Well if the facts in the article are correct and there are no other circumstances that would legitimately warrant a reduced salary. I would say Ms Wong
Take them for everything you can
Intel has been accused of discrimination after a former employee says she was severely underpaid based on her race and gender. Late last month, Cristina Wong filed suit against the chip giant in the Northern California US District Court alleging violations of the Federal Equal Pay Act, California Fair Employment and Housing …
or perhaps not tell the whole story
That they should underpay someone for either good or bad reasons - entirely plausible. As in, for example, a "nudge" to seek employment elsewhere.
Happened to her, it seems. I expect it could very well happen to a white male, too.
I expect Intel have some of those seemingly-mandatory forms on which employees declare their race and sex. That could help produce some statistics as to whether there really is pay gap based on race or sex amongst colleagues in the same job and level.

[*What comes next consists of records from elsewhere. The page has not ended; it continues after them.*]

With rev-vdW-DF2, we obtain for orthorhombic AlB3N4 (space group Pmm2) (P = 4.5 GPa) a longest B–X distance (X = first-shell neighbor) of 1.495 Å and a (V − V_0)/V_0 of -8.219 %.

Calculations on orthorhombic Pd2NiB3 (space group Cmcm) (+1% axial strain in the [010] direction) with GGA-PBEsol yield a longest B–X distance (X = first-shell neighbor) of 1.819 Å and an average Poisson strain of -0.393 %.

Calculations on orthorhombic Re3B (space group Cmcm) (-1% axial strain in the [100] direction) with GGA-PBE yield a longest B–X distance (X = first-shell neighbor) of 2.242 Å and an average Poisson strain of 0.316 %.

Calculations on orthorhombic MoCo2B4 (space group Immm) (-3% axial strain in the [001] direction) with GGA-PBE yield a longest B–X distance (X = first-shell neighbor) of 2.043 Å and an average Poisson strain of 0.777 %.

With r²SCAN+D3(BJ), we obtain for orthorhombic InB7P8 (space group Pmm2) (P = 3 GPa) a longest B–X distance (X = first-shell neighbor) of 1.937 Å and a (V − V_0)/V_0 of -7.811 %.

Calculations on orthorhombic AlBN2 (space group Amm2) (P = 6 GPa) with PBE+D3(BJ) yield a longest B–X distance (X = first-shell neighbor) of 1.576 Å and a (V − V_0)/V_0 of -10.27 %.

Calculations on orthorhombic ruthenium diboride (-0.8% axial strain in the [100] direction) with GGA-PBEsol yield a longest B–X distance (X = first-shell neighbor) of 1.868 Å and an average Poisson strain of 0.181 %.

With GGA-PBEsol, we obtain for V3B4 (space group Immm) (-1.6% biaxial strain in the (001) plane) a longest B–X distance (X = first-shell neighbor) of 1.737 Å and a strain component in the direction normal to (001) of 0.618 %.

Calculations on monoclinic AlB7N8 (space group Cm) (P = 1 GPa) with r²SCAN+D3(BJ) yield a longest B–X distance (X = first-shell neighbor) of 1.510 Å and a (V − V_0)/V_0 of -2.988 %.

Calculations on orthorhombic Al3B5N8 (space group Pmm2) (P = 4 GPa) with rev-vdW-DF2 yield a longest B–X distance (X = first-shell neighbor) of 1.632 Å and a (V − V_0)/V_0 of -8.371 %.

With LDA, we obtain for monoclinic FeCoPt2B4 (space group Pm) (biaxial ε_∥ = +0.8%, (100) plane) a longest B–X distance (X = first-shell neighbor) of 2.252 Å and a strain component in the direction normal to (100) of -0.698 %.

Calculations on AlB2P3 (space group Cmcm) (at 3 GPa) with rev-vdW-DF2 yield a longest B–X distance (X = first-shell neighbor) of 1.903 Å and a (V − V_0)/V_0 of -8.981 %.

Calculations on Al3B4N6P (space group Imm2) with GGA-PBE yield a longest B–X distance (X = first-shell neighbor) of 1.686 Å.

With GGA-PBEsol, we obtain for orthorhombic FeNiB2 (space group Pmc21) (+0.8% axial strain in the [010] direction) a longest B–X distance (X = first-shell neighbor) of 2.145 Å and an average Poisson strain of -0.252 %.

Calculations on orthorhombic ScBP2 (space group Amm2) (P = 4 GPa) with GGA-PBEsol yield a longest B–X distance (X = first-shell neighbor) of 1.971 Å and a (V − V_0)/V_0 of -4.830 %.

Calculations on monoclinic FeCoB (space group Cm) (+1.6% axial strain in the [010] direction) with GGA-PBEsol yield a longest B–X distance (X = first-shell neighbor) of 2.162 Å and an average Poisson strain of -0.469 %.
First-principles data

- Hg3 O6 S1 (P-1, No. 2): r2SCAN+rVV10 density 8.59 g/cm³, energy above competing phases -43 meV/atom, cohesive energy 3.18 eV/atom; vs experiment: Hg3 O6 S1 (P3121): density 8.52 g/cm³ (X-ray)
- Cd2 Mg1 O6 W1 (C2/m, No. 12): HSEsol theoretical band gap 3.8 eV
- Cr2ReSi6 (I4/mmm): DFT-r2SCAN density 6.99 g/cm³, energy above competing phases 64 meV/atom, cohesive energy 4.97 eV/atom, states at Fermi level 0.34 per eV per atom
- TcO(SO4)·H2O (Cc): DFT-r2SCAN theoretical band gap 1.0 eV
- Br2 Pt3 Se2 (Immm, No. 71): r2SCAN+rVV10 density 9.10 g/cm³, energy above competing phases 27 meV/atom, cohesive energy 4.15 eV/atom
- Pd5TlAl2 (P4/mmm): DFT-r2SCAN density 10.67 g/cm³, cohesive energy 4.38 eV/atom, states at Fermi level 0.41 per eV per atom
- B2 C1 La1 Pt2 (I4/mmm, No. 139): DFT-r2SCAN energy of formation -0.7 eV/atom
- Ga2 Sr1 Te4 (I422, No. 97): DFT-r2SCAN volume 34 Å³/atom; vs experiment: Ga2 Sr1 Te4 (Cccm): volume 32.54 Å³/atom (diffraction)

Computed values

## KSc(C2O4)2·2H2O [P6222]
r2SCAN+rVV10 results
electron effective mass: 5.30 m0

## Sr₂TeI₂ [P-3m1]
r2SCAN+rVV10 results
electron effective mass: 0.51 m0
DFT results

Crystal & Symmetry & Method & Plasma energy [eV] & rms Fermi velocity ⟨v_F²⟩^(1/2) [×10⁵ m/s] & Interconnect figure of merit ρλ [×10⁻¹⁶ Ω m²] & Smallest intraband plasma frequency [eV] & Maximum plasma frequency [eV] & Resistivity × MFP along the best axis [×10⁻¹⁶ Ω m²] \\
\hline
intermetallic Hf2ZrTaFe8 & P3m1 & r²SCAN & 2.90 & 2.80 & 17.4 & 2.87 & 2.97 & 15.4 \\
TiRh4Ir & Cmmm & r²SCAN & 5.24 & 3.92 & 7.91 & 4.26 & 5.86 & 6.67 \\
intermetallic SrAg3Ga & I4mm & r²SCAN & 5.44 & 7.65 & 13.6 & 5.27 & 5.52 & 13.0 \\
Pt2AgIn4 & R-3m & r²SCAN & 6.01 & 8.82 & 12.7 & 4.51 & 6.63 & 10.9 \\
Sn5BiSb4 & I4/mmm & r²SCAN+rVV10 & 8.18 & 13.2 & 10.4 & 8.15 & 8.20 & 10.1 \\
intermetallic MgZnIn & P63/mmc & r²SCAN & 7.20 & 11.1 & 11.1 & 5.65 & 7.86 & 9.75 \\
intermetallic Cu2PtGa & Pmmn & r²SCAN & 6.60 & 8.75 & 10.3 & 5.71 & 7.57 & 7.85 \\
intermetallic LaCoIr & C2/m & r²SCAN & 2.13 & 2.57 & 30.3 & 1.88 & 2.31 & 26.1 \\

{"formula": "monoclinic HfO₂", "case": "Al dopant on a Hf site, charge state +1", "xc": "DFT (r2SCAN)", "distance between Al and its nearest O neighbour [Å]": 1.79, "bond-stretching force constant k between Al and its nearest O neighbor [eV/Å²]": 10.4, "distance between Al and its 2nd closest neighboring O atom [Å]": 1.84, "Al–O stretching force constant for the 2nd nearest O atom [eV/Å²]": 7.4, "Al–O distance (3rd nearest O atom) [Å]": 1.88, "Al–O bond-stretching force constant k (3rd closest O atom) [eV/Å²]": 7.3}
{"formula": "m-ZrO₂", "case": "Al dopant on a Zr site, charge state -1", "xc": "DFT (PBEsol)", "interatomic distance r(Al–O) to the 7th closest O atom [Å]": 2.79, "bond-stretching force constant k between Al and its 7th closest O atom [eV/Å²]": -1.6}
{"formula": "bixbyite In₂O₃", "sg": "#206", "case": "Al dopant on an In site, S₆ site of the In sublattice, no net charge", "xc": "DFT (r2SCAN)", "Al-O bond length (6 nearest O atoms) [Å]": 1.99, "force constant k of the Al–O stretch (6 nearest O atoms) [eV/Å²]": 1.0}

Crystal & Case & Method & Remark & Result \\
\hline
F_O in amorphous In-Ga-Zn-O (In:Ga:Zn = 10:1:1) & at an O site originally bonded to Ga at 1.86 Å, In at 2.18 Å, In at 2.24 Å, In at 2.28 Å, Fermi level at the conduction band minimum, against ½F2 and ½O2 & DD-PBE0 & a learned potential made the glass; not checked against measurements; one site in one model & formation energy (charge -1) 0.28 eV \\
polar orthorhombic (Pca21) Hf0.5Zr0.5O2 with La on 6.25% of the cation sites and compensating vacancies on 1.56% of the O sites & clamped to the polar phase's (111) plane at +1% biaxial strain, in its own lowest orientation, one quasi-random Hf15Zr15La2O63 cell & r²SCAN+rVV10 & not checked against measurements & calculated band gap (counting any defect levels) 3.94 eV \\
amorphous mixed oxide of indium, gallium and zinc in the atomic proportions 2:1:1 & O atom (neighbours Ga at 1.87 Å (which has 5 O), In at 2.09 Å (4 O), In at 2.19 Å (5 O); 1.52 Å from the defect) at an O vacancy (charge +2; the missing O was bonded to 2 In, 1 Ga and 1 Zn; nearest metals In at 2.1 Å, Zn at 2.4 Å, Ga at 2.4 Å, In at 2.7 Å and In at 3.5 Å) & LAK ΔSCF on r²SCAN geometries & not checked against measurements; a learned potential made the glass; the structure isn't a minimum in HSE06; without the cell's charged background, about 0.2 eV higher per unit of positive charge & core-level O 1s binding-energy shift (relative to its element's mean in the defect-free film) 0.67 eV \\
cubic zinc(II) selenide & interstitial nitrogen atom & G0W0@r²SCAN + r²SCAN relaxation energies & a lower state may be missing; the host's gap may be too narrow; not converged with the cell's size; not checked against measurements & transition level above valence band (0/-1) 2.12 eV \\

Simulation summary

Crystal & Symmetry & Method & Atomization energy per atom with SOC [eV atom⁻¹] \\
\hline
CuPtF6 & P-1 & r²SCAN & 3.46 \\
IrCuS2 & P2/m, #10 & r²SCAN & 4.38 \\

DFT results

| Crystal | Space group | System | Method | Remark | Result |
|---|---|---|---|---|---|
| low-density a-InGaZnO4 (ρ = 4.75 g/cm³) | - | O atom (neighbours Ga at 1.86 Å (which has 4 O), Ga at 1.88 Å (3 O), In at 2.15 Å (5 O); 2.36 Å from the defect) at an O vacancy (charge +1; the missing O was bonded to 2 In and 1 Ga; nearest metals Ga at 1.7 Å, In at 2.3 Å, In at 2.3 Å, Ga at 3.3 Å and Zn at 3.3 Å) | r2SCAN | not checked against measurements; a learned potential made the glass; this form is never the stable one in HSE06 | isotropic hyperfine interaction constant of the ¹⁷O nucleus -124 MHz; smallest-magnitude principal value of the ¹⁷O hyperfine tensor -116 MHz; intermediate-magnitude principal value of the ¹⁷O hyperfine tensor -117 MHz; ¹⁷O hyperfine principal value (largest in magnitude) -137 MHz |
| quartz (silicon dioxide) | P3221, trigonal | Mg–H complex (Mg_Si–H_i), charge 0, spin 1/2, about C1 symmetry, nucleus: Si with 4 O at 1.61 to 1.62 Å, 3.81 Å from the atom with the most spin | PBEsol on HSE06 geometries | the isotropic part lacks core polarization | isotropic hyperfine interaction with the ²⁹Si nucleus 17.0 MHz; anisotropic HF interaction constant b for ²⁹Si (defined by A∥ = a + 2b) -0.88 MHz |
SrOsO5 (Cc) by r2SCAN + SOC => valence-band spin-splitting energy 1 meV, energy separation of the spin-split conduction bands 12 meV, linear spin-splitting coefficient of the conduction band 0.14 eV Å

Simulation summary

Calculations on a Hf atom (in C6H18HfN3; bonded to 3 N, and to 3 O of the surface) of the adsorbed product of the step O-H* + Hf(NMe2)4 → O-Hf(NMe2)3* + HNMe2 on OH-terminated m-HfO2(001) (7.6 bridging OH nm⁻²) (coverage 0.95 × 10¹⁴ cm⁻²) with r²SCAN ΔSCF on r²SCAN+rVV10 geometries (remark: its lab check passed, but had no case like this; the product may have lower forms; less sure for a transition metal in a compound) yield a Hf 4f7/2 BE shift from the substrate signal of -0.81 eV, an initial-state component of the Hf 4f7/2 binding energy shift with respect to the substrate line of -0.87 eV and a final-state relaxation term in BE(Hf 4f7/2) − BE(substrate Hf 4f7/2) of 0.06 eV.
Simulation summary

crystal	system	method	remark	¹¹⁵In nuclear quadrupole coupling constant (C_Q) [MHz]	electric-field-gradient (EFG) asymmetry η
amorphous InGaZnO4	In atom (bonded to 5 O; 3.95 Å from the defect) at an O vacancy holding one H (charge -1; as H on metal; the missing O was bonded to 1 In, 1 Ga and 1 Zn; nearest metals Zn at 2.0 Å, In at 2.1 Å, Ga at 2.2 Å, Ga at 2.6 Å and Ga at 2.9 Å)	r2SCAN	such values missed their lab check, which had only other elements; a learned potential made the glass; it may ionize in a larger cell; metals trap two of the electrons, and in HSE06 such forms are almost never as stable as charge +1	-173	0.70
Simulation summary

Formula	System	Method	Remark	Result
α-cristobalite SiO2(101) with 4.9 single silanols per nm²	reaction O-Zr(C5H5)(NMe2)2* + O3 → O-Zr(NMe2)2(C5H5O3)* (oxidant's insertion; following O-H* + ZrCp(NMe2)3 → O-Zr(C5H5)(NMe2)2* + HNMe2; the grafted Zr is bonded to one O of the surface), 1.63 nm² cell	RPBE//r2SCAN+rVV10	not checked against measurements; an electron probably moves on adsorption; the surface has already gained unpaired spins	precursor-state adsorption energy before reaction (negative = bound) -0.35 eV
Si(100)-(2×1), with one H on each dimer atom	etch step (*Ge)2(*GeH)SiF + HF(g) → (*Ge)2SiF2 + *GeH2 (HF breaking the Si-Ge dimer bond; Ge in place of three of the site's Si neighbours), 1.18 nm² cell	r2SCAN+rVV10	not checked against measurements	adsorption energy of the unreacted molecule (negative = exothermic) -0.31 eV; ΔE from the separated reactants to the product -1.45 eV
clean germanium-terminated silicon (001) surface, 2×1	reaction PH3(g) → PH2* + H* (dissociative adsorption) at the two atoms of one dimer (bare Ge and bare Ge), surface cell area 2.36 nm²	HSE06-D3(BJ)//r2SCAN+rVV10	not checked against measurements	precursor-state adsorption energy before reaction (negative = bound) -1.19 eV; ΔE_rxn from the separated reactants to the product -1.67 eV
Computed values

reduced-density amorphous InGaZnO$_{4}$ (ρ = 4.75 g cm⁻³), O atom (neighbours Ga at 1.80 Å (which has 4 O), In at 2.11 Å (5 O), In at 2.13 Å (5 O)), pristine structure from quench run 1, 1 eV line broadening, absolute energy scale set by the measured peak of ZnO
functional: r²SCAN with a full core hole
remark: not checked against measurements; a learned potential made the glass
absolute height of the 1st of 2 peaks in the oxygen K-edge absorption spectrum: 1.03 Mb
O K-edge XAS peak cross-section (peak 2 of 2): 0.88 Mb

Computed values

Within DFT (PBEsol), the (110) face of RhIrMnHf in F-43m (6.6 Å film) is found to have a vacuum work function of 4.56 eV. Within DFT (PBEsol), the (101) face of La4Ba2Sb3O2 in I4/mmm (9.7 Å film) is found to have a vacuum work function of 2.34 eV. The (110) face of Zr6C5 in C2/m (9.5 Å film) was studied in r2SCAN meta-GGA, where its vacuum work function equals 2.54 eV. The (110) face of TcRb2Cl2I4 in C2/m (18.3 Å film) was studied in r²SCAN-L, where its vacuum work function equals 5.27 eV. Within HSE06 hybrid DFT, the (100) face of MnCr2V in I4/mmm (8.0 Å film) is found to have a vacuum work function of 4.92 eV. Within vdW-DF3-opt2, the (10-10) face of Ru3Nb2Ti in P-3m1 (11.4 Å film) is found to have a vacuum work function of 4.20 eV. The (110) surface of FePtCu2 in P4mm (5.7 Å film) was studied in HSE06 hybrid DFT, where its vacuum work function equals 4.77 eV. Within HSE06 hybrid DFT, the (100) face of Nb5Ta6 in C2/m (17.6 Å film) is found to have a vacuum work function of 3.46 eV. The (101) surface of NbCrN in P4/nmm (8.3 Å film) was studied in r²SCAN+rVV10, where its vacuum work function equals 4.34 eV. Within HSE06 hybrid DFT, the (10-10) face of Ga3RhSc3Si2 in P-62m (5.7 Å film) is found to have a vacuum work function of 3.69 eV. The (10-10) face of Bi2NiAu in P-3m1 (3.8 Å film) was studied in vdW-DF3-opt1 (remark: doubtful), where its vacuum work function equals 4.36 eV. Within HSE06 hybrid DFT, the (10-10) face of Ti6GeSi2 in P-62m (5.9 Å film) is found to have a vacuum work function of 4.00 eV. The (10-10) surface of CaY2Cu6 in P6/mmm (12.5 Å film) was studied in SG4, where its vacuum work function equals 3.61 eV. Within HSEsol+SOC, the (010) face of Bi2Rh in P2_1/c (10.2 Å film) (remark: doubtful: this k-mesh is coarse for a metal) is found to have a vacuum work function of 4.33 eV. Within HSEsol, the (001) face of Rh6IrFe2 in C2/m (12.9 Å film) (remark: doubtful) is found to have a vacuum work function of 4.98 eV. Within HSE03, the (11-20) face of AlSr in R-3m (11.2 Å film) is found to have a vacuum work function of 3.13 eV.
Calculated properties

## Cd8Zn3PtTe12 (P1)
r2SCAN+rVV10 results
modulus of rigidity (G): 15 GPa
E: 40 GPa

## CdMn7O12 (Im-3), (110) surface
r2SCAN results
surface energy γ: 1.16 J m-2

## HfCoGa (P-62m), (30-32) surface
r2SCAN results
surface energy γ: 2.12 J m-2

## trigonal Y2ScN3 (P-3m1, #164)
r2SCAN results
volume per atom: 13.6 A^3/atom

## hexagonal ScFe3Si2 (P6/mmm, #191)
r2SCAN results
theoretical Eg: 0.00 eV

## Ba2In2O5 (P21/c)
HSE06 results
theoretical min. direct gap: 3.50 eV
theoretical energy gap including spin-orbit interaction: 3.39 eV
experimental value: Ba2In2O5 (Ima2): optical gap = 2.94 eV (at an unstated temperature, by diffuse reflectance spectroscopy, on a polycrystal)

## Zr3N2 (Immm), (100) surface
r2SCAN results
remark: on (100), nearest to Zr
dissociation barrier of adsorbed H2O (r2SCAN): 0.06 eV

## tetragonal Hf2SiAs3 (P-4m2, #115)
r2SCAN+rVV10 results
bulk modulus: 127 GPa

## tetragonal Rh5In7 (I4mm, #107)
r2SCAN results
net spin moment: 0.00 μB/atom

## Bi3AsS6 (P21/m)
r2SCAN results
volume per atom: 26.8 A^3/atom

## TbRuCu (Imma)
r2SCAN results
density ρ: 10.59 g/cm^3
energy above the convex hull of competing phases: -14 meV/atom
D(EF): 0.56 per eV per atom

## L21 Co2ZnGe
r2SCAN results
density ρ: 9.22 g/cm^3
energy above the convex hull of competing phases: 50 meV/atom
atomization energy per atom: 3.73 eV atom⁻¹
D(EF): 0.34 per eV per atom

## trigonal Bi2SbTe3 (P-3m1, #164)
r2SCAN+rVV10 results
volume per atom: 34.3 A^3/atom

## monoclinic MnGe2Se4 (Cm, #8)
r2SCAN+rVV10 results
volume per atom: 22.4 A^3/atom

## orthorhombic Lu3TaO7 (C2221, #20)
r2SCAN results
density ρ: 9.68 g/cm^3
energy above the convex hull of competing phases: 14 meV/atom
atomization energy per atom: 7.37 eV atom⁻¹

## NaCl-type RuH(311) surface
r2SCAN results
surface energy γ: 1.81 J m-2

## orthorhombic ZrTi3N4 (Cmmm, #65)
PBEsol results
density ρ: 6.06 g/cm^3
energy above the convex hull of competing phases: 49 meV/atom
D(EF): 0.41 per eV per atom

## orthorhombic ZrO2 (Pca21, #29), Mg at an interstitial site (Mg_i)
r2SCAN, against HSE06's band edges results
defect donor level below the conduction band edge: 0.62 eV
acceptor charge transition level referenced to the VBM: 4.88 eV
trap depth of the deepest defect level, relative to the nearest band edge: 0.93 eV

## tetragonal ThCu4Al8 (I4/mmm, #139)
r2SCAN results
density ρ: 5.83 g/cm^3
energy above the convex hull of competing phases: 13 meV/atom
atomization energy per atom: 4.17 eV atom⁻¹
D(EF): 0.36 per eV per atom

## monoclinic ReGe2 (C2/m, #12)
r2SCAN results
E_f: 0.03 eV atom⁻¹
experimental value: ReGe2 (phase not stated): formation enthalpy = -8.37 kJ/mol (vapor-tension measurements)

## tetragonal FeCu3Al4(104) surface (P4/mmm, #123)
r2SCAN results
r²SCAN adsorption energy of H2O: -0.43 eV
r²SCAN adsorption energy of NH3: -0.78 eV
r²SCAN relative adsorption energy ΔΔE_ads(H2O − NH3): 0.352 eV

## hexagonal MoS2 (P63/mmc, #194), Mo-site Nb (Nb_Mo)
the study of a defect (r2SCAN+rVV10, against HSE06's band edges) results
ΔHf of the defect at EF = E_VBM + Eg/2 in its most favorable growth limit: -0.33 eV

## Li3Ni2In3 (R3m)
r2SCAN results
bulk modulus: 73 GPa

## triclinic Y11PdF36 (P1, #1)
r2SCAN results
density ρ: 5.32 g/cm^3
energy above the convex hull of competing phases: 69 meV/atom
atomization energy per atom: 5.86 eV atom⁻¹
Simulation summary

* Mg(SH)I (P63mc): r²SCAN+rVV10 electron density of states mass 0.99 m_e, effective density of conduction states at 300 K 2.5e+19 per cm³, distance to the next conduction band 0.24 eV, hole mass 1.6 m_e, hole density of states mass 3.4 m_e, effective density of valence states at 300 K 1.6e+20 per cm³
* UCuRbS4 (P-1, no. 2): HSE06 hybrid DFT computed band gap 1.44 eV
* Ti2Sc (Cmcm, no. 63): r2SCAN meta-GGA density 3.94 g/cm³
* FeSrSi (P4/nmm, no. 129): r²SCAN+rVV10 nearest neighbours (Fe–Si) 2.37 Å, nearest neighbours (Sr–Si) 3.18 Å
* Ga2Cu3Pd4 (P-3m1, no. 164): r2SCAN meta-GGA interband ε2 (3 eV) 7.1, interband ε2 (5 eV) 6.5
* LiAg2Ge (Fm-3m): r2SCAN meta-GGA volume 16.1 Å³/atom; vs lab value: volume 15.82 Å³/atom (diffraction)
* SnIrTa (F-43m, no. 216): r2SCAN meta-GGA computed least direct gap with spin-orbit coupling 1.88 eV; vs lab value: smallest direct gap 2.4 eV (powder, diffuse reflectance)
* Al5Ga3Ba2 (Ibam, no. 72): r2SCAN meta-GGA energy of formation -0.39 eV/atom
* TlMnCrI6 (P312): r²SCAN+U+rVV10 shifted to the HSE06 gap refractive index at long wavelengths 2.38, electronic permittivity 5.66, refractive index at 589 nm 2.55, birefringence at long wavelengths 0.008, birefringence at 589 nm 0.096, onset of direct absorption at 1 per μm 1.50 eV
* SnRbBrF2 (P21/m, no. 11): r²SCAN+rVV10 distance to the next valence band 0.00 eV
* AlAu6Hf (C2/m, no. 12): r2SCAN meta-GGA electrons per atom (filled shells, Hf 5d) 3.1, band centre from the Fermi level (filled shells, Hf 5d) -3.54 eV, electrons per atom (filled shells, Au 5d) 9.6, band centre from the Fermi level (filled shells, Au 5d) -5.23 eV, electrons per atom (filled shells, Al 3p) 2.6, band centre from the Fermi level (filled shells, Al 3p) -4.36 eV
* C8H8N6O3 (P-1, no. 2): r²SCAN+rVV10 electron mass (at 3° from a) 2.3 m_e, electron mass (at 7° from c) 4.8 m_e, electron mass (at 4° from the normal to the ac plane) 23 m_e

Calculated properties

| Formula | Space group | Case | lab value | Theory | V/N [Å3/atom] |
|---|---|---|---|---|---|
| SrLi₂SiTe₄ | I4̄2m, tetragonal | biaxially strained by +0.8% in the (001) plane | - | DFT-PBEsol | 29.1 |
| ordered ReS₁.₅Se₀.₅ | Pm, monoclinic | - | - | DFT (LDA) | 17.7 |
| chromium germanide CrGe₂ | Fmmm, orthorhombic | - | - | optB88-vdW | 14.4 |
| cadmium carbodiimide (CdCN₂) | I4̄m2, tetragonal | - | CdCN2 (R-3m): volume = 13.10 Å³/atom (diffraction) | DFT (r2SCAN) | 16.7 |
| α-perfluoromethane | C2/c, monoclinic | - | volume = 13.28 Å³/atom (diffraction) | PET-OMAD-S+D3(BJ) (machine-learned potential) | 14.8 |
| scandium yttrium aluminum nitride Sc₃YAlN₅ | I4mm, tetragonal | - | - | PET-MAD-S 1.6 (machine-learned potential) | 11.6 |
| ordered Zr₀.₅Ti₀.₅Zn₂ | F4̄3m, cubic | biaxially strained by +0.75% in the (001) plane | - | PET-OMat-S (machine-learned potential) | 16.2 |
| Ta-V compound Ta₅V | P4/mmm, tetragonal | - | - | MACE-MPA-0 (machine-learned potential) | 17.5 |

> Well if the facts in the article are correct and there are no other circumstances that would legitimately warrant a reduced salary. I would say Ms Wong
Nowhere in the article did it state that she ever asked (or demanded) a payrise, apart from the single one that she asked about and was let go over.
If 10 people start at the same time on $30k, but 9 of those people ask for (or 'demand' - "i'll quit if you don't give me a payrise") payrises over the next 10 years, and new people being hired after that point ask for more than $30k as their starting salary, why would you expect, being the 10th person who has never asked for a payrise, to be on the same pay as those who have? You could have salaries for the same team, doing the same job, ranging from the "I've been here 10 years and never asked for a payrise" $30k person up to the "was hired yesterday and we really want them and they'd only take the job for $100k" person, and all values in between as per their individual pay negotiations.
A business will pay the smallest salaries it can get away with, so if someone doesn't ask for a payrise, they likely won't get one even tho others have asked and have received them.
They may not be discriminating for any of the following reason (although they might be as well, we don't have enough info and that's why their is a suit!):
4) sex preferences/lifestyle;
It could be down to being discriminated against being a non-assertive, non-self-confident person who is too timid to assert herself to get a wage increase. And that is not a protected class.
Somebody in her department will be forced to testify in court that she committed some professional misconduct, which will explain why she was fired. As a result this will be settled out of court with her accepting a pittance to prevent her professional reputation being tarnished ("Nice resume you have there. A pity if something would happen to it...").
That's how those things are usually handled. The rule is to never give in, because there are hundreds of disgruntled employees just waiting to see if they should do the same.
@AC, Part of me wants to disagree with your analysis about how the complaint will be dismissed, and the complainant neutralized. You paint a bad picture, but I've actually seen this one colored in a few times. So what the hell, have an upvote for honesty!
Yup. They will get together and formulate a plan with lawyers. Pull all the emails together and any responses including any emails she sent. Pick a few sentences from here and there. Management can say that they were blindside by her performance but she had sent some unprofessional email. Or she missed something.
My ex-wife did that to an employee and was describing the process gleefully. Quite an ego trip for managers.
If the facts of this are as the article states, Intel should replace its HR director with one who will do a thorough reorganization of the department to ensure that in the future it enforces compliance with federal and state employment and civil rights laws. That one of its few legitimate purposes, most of the others having to do with accurate record maintenance and payroll management, which are largely clerical functions that do not justify the high salaries HR staff sometimes receive.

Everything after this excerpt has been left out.